Al-Khatt Al-Jameel - A Collection of Quranic Manuscripts, Mohamad Ali

Al-Khatt Al-Jameel is a Sydney based private collection of Qur'an manuscripts that span more than 1200 years. Mohamad Ali is its Founder, Director and Curator who has been collecting and studying Qur’an manuscripts for 21 years.


We talk to Mohamad about acquiring the collection, the stories behind the collection and why preserving Qur’anic manuscripts is important for the future.



You have a collection of Qur’anic manuscripts, can you tell us more about how many pieces you have in your collection?

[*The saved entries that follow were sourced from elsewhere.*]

Relaxed structures: MoP

One point defect at a time was put into strained MoP: P vacancy; Mo vacancy; O interstitial. The perfect cell has 36 atoms. Its lattice was held, and the atoms relaxed.

A neutral P vacancy in MoP (P3m1), under +1.2% of biaxial strain in the (0001) plane, 36-atom cell, relaxed in PBEsol (VASP):
{"group": "R3m", "cell": {"a": 9.743, "c": 18.895}, "sites": [["Mo", "9b", 0.1091, 0.5545, 0.055], ["Mo", "9b", 0.1095, 0.5548, 0.8888], ["Mo", "9b", 0.1104, 0.2208, 0.0564], ["Mo", "9b", 0.1104, 0.5552, 0.3879], ["Mo", "9b", 0.1107, 0.2215, 0.8901], ["Mo", "9b", 0.1111, 0.2222, 0.5551], ["P", "3a", 0, 0, 0.1401], ["P", "3a", 0, 0, 0.3051], ["P", "3a", 0, 0, 0.471], ["P", "3a", 0, 0, 0.6421], ["P", "3a", 0, 0, 0.9696], ["P", "18c", 0.0009, 0.329, 0.8056], ["P", "18c", 0.0024, 0.3356, 0.6389]]}

A neutral Mo vacancy in MoP (P3m1), under +1.2% of biaxial strain in the (0001) plane, 36-atom cell, relaxed in PBEsol (VASP):
{"group": "R3m", "cell": {"a": 9.743, "c": 18.895}, "sites": [["Mo", "3a", 0, 0, 0.0017], ["Mo", "3a", 0, 0, 0.3322], ["Mo", "3a", 0, 0, 0.4993], ["Mo", "3a", 0, 0, 0.6658], ["Mo", "3a", 0, 0, 0.834], ["Mo", "18c", 0.0012, 0.3343, "2/3"], ["Mo", "18c", 0.0017, 0.3343, 0.5], ["P", "9b", 0.2161, 0.1081, 0.2495], ["P", "9b", 0.2167, 0.1084, 0.084], ["P", "9b", 0.2205, 0.1102, 0.7495], ["P", "9b", 0.2206, 0.4412, 0.0841], ["P", "9b", 0.221, 0.4419, 0.2494], ["P", "9b", 0.2219, 0.1109, 0.9169]]}

A neutral O interstitial in MoP (P3m1), under +1.2% of biaxial strain in the (0001) plane, 36-atom cell, relaxed in PBEsol (VASP):
37
Lattice="4.8713 2.8124 -6.2982 4.8713 -2.8124 6.2982 0 -5.6249 -6.2982" pbc="T T T"
Mo 4.857 -2.812 -12.557
Mo 4.83 -2.827 -9.389
P 1.547 -4.723 -7.859
P 4.932 -4.723 -7.859
P 6.506 -1.86 -7.87
P 3.239 -1.791 -7.859
P 8.111 -4.667 -7.837
P 4.878 0.933 -7.837
Mo 6.493 -5.625 -6.259
O 3.239 -3.746 -6.251
Mo 8.11 -2.797 -6.264
Mo 4.973 -2.745 -6.26
Mo 3.239 0.012 -6.259
Mo 6.497 -0.002 -6.264
P 8.111 -4.672 -4.681
P 6.504 -1.861 -4.67
P 4.872 0.936 -4.68
P 1.542 -4.729 -4.646
P 4.938 -4.727 -4.645
P 3.239 -1.785 -4.646
Mo 3.239 -5.619 -3.131
Mo 6.519 -5.64 -3.091
Mo 1.62 -2.809 -3.13
Mo 4.861 -2.81 -3.131
Mo 8.11 -2.786 -3.112
Mo 3.239 0.041 -3.091
Mo 6.506 -0.008 -3.112
P 4.844 -4.672 -1.572
P 3.24 -1.893 -1.57
P 6.472 -1.879 -1.539
Mo 6.375 -5.557 0.037
Mo 4.853 -2.815 0.034
Mo 3.24 -0.124 0.037
P 4.845 -4.674 1.629
P 3.239 -1.892 1.628
P 6.477 -1.877 1.618
Mo 4.843 -2.82 3.186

The collection is comprised of over 100 Qur’an manuscripts from across the Muslim world. The types of calligraphy used to scribe the Qur’an in the collection include: Kufic, Eastern Kufic, Maghrebi Andalusi, Maghrebi Sudani, Muhaqqaq Al-Mamluki, Muhaqqaq Al-Ussmani, Naskh, Naskh Ghubar, Thulth, Bihari, Sini and Rayhani. The provincial range of the manuscripts covers an array of Islamic Empires, including: Abbasid, Fatimid, Ayyubid, Seljuq, Umayyid/Cordoba, Ilkhanid, Mamluk, Safavid, Qajar and Ottoman, with a date range from 9th Century to early 20th Century.


Below: Some examples from our collection.


A Qur’an Folio in Kufic Script on vellum,

North Africa or Near East

9 th or 10 th Century A.D.

7 lines of a round style Kufic in black ink; red and green vocalisation markers. Fading of text on the hair side.

Sura: 4, Al Nisa (The Women)

Ayat: 171 (recto) – 176 (verso)

Size: 150 mm (w) x 110 mm (h)

Text Area: 100 mm (w) x 60 mm (h)


Fragments from a Seljuk Qur’an Juz on buff paper,

Iran

11th Century A.D.

5 lines of black Eastern kufic, vocalisation of red dots, other diacritical marks in green, opening folio with title of sura in yellow within panel on red-hatched ground issuing palmettes into the margins, gold inverted ‘ha’ between verses, staining and old repair.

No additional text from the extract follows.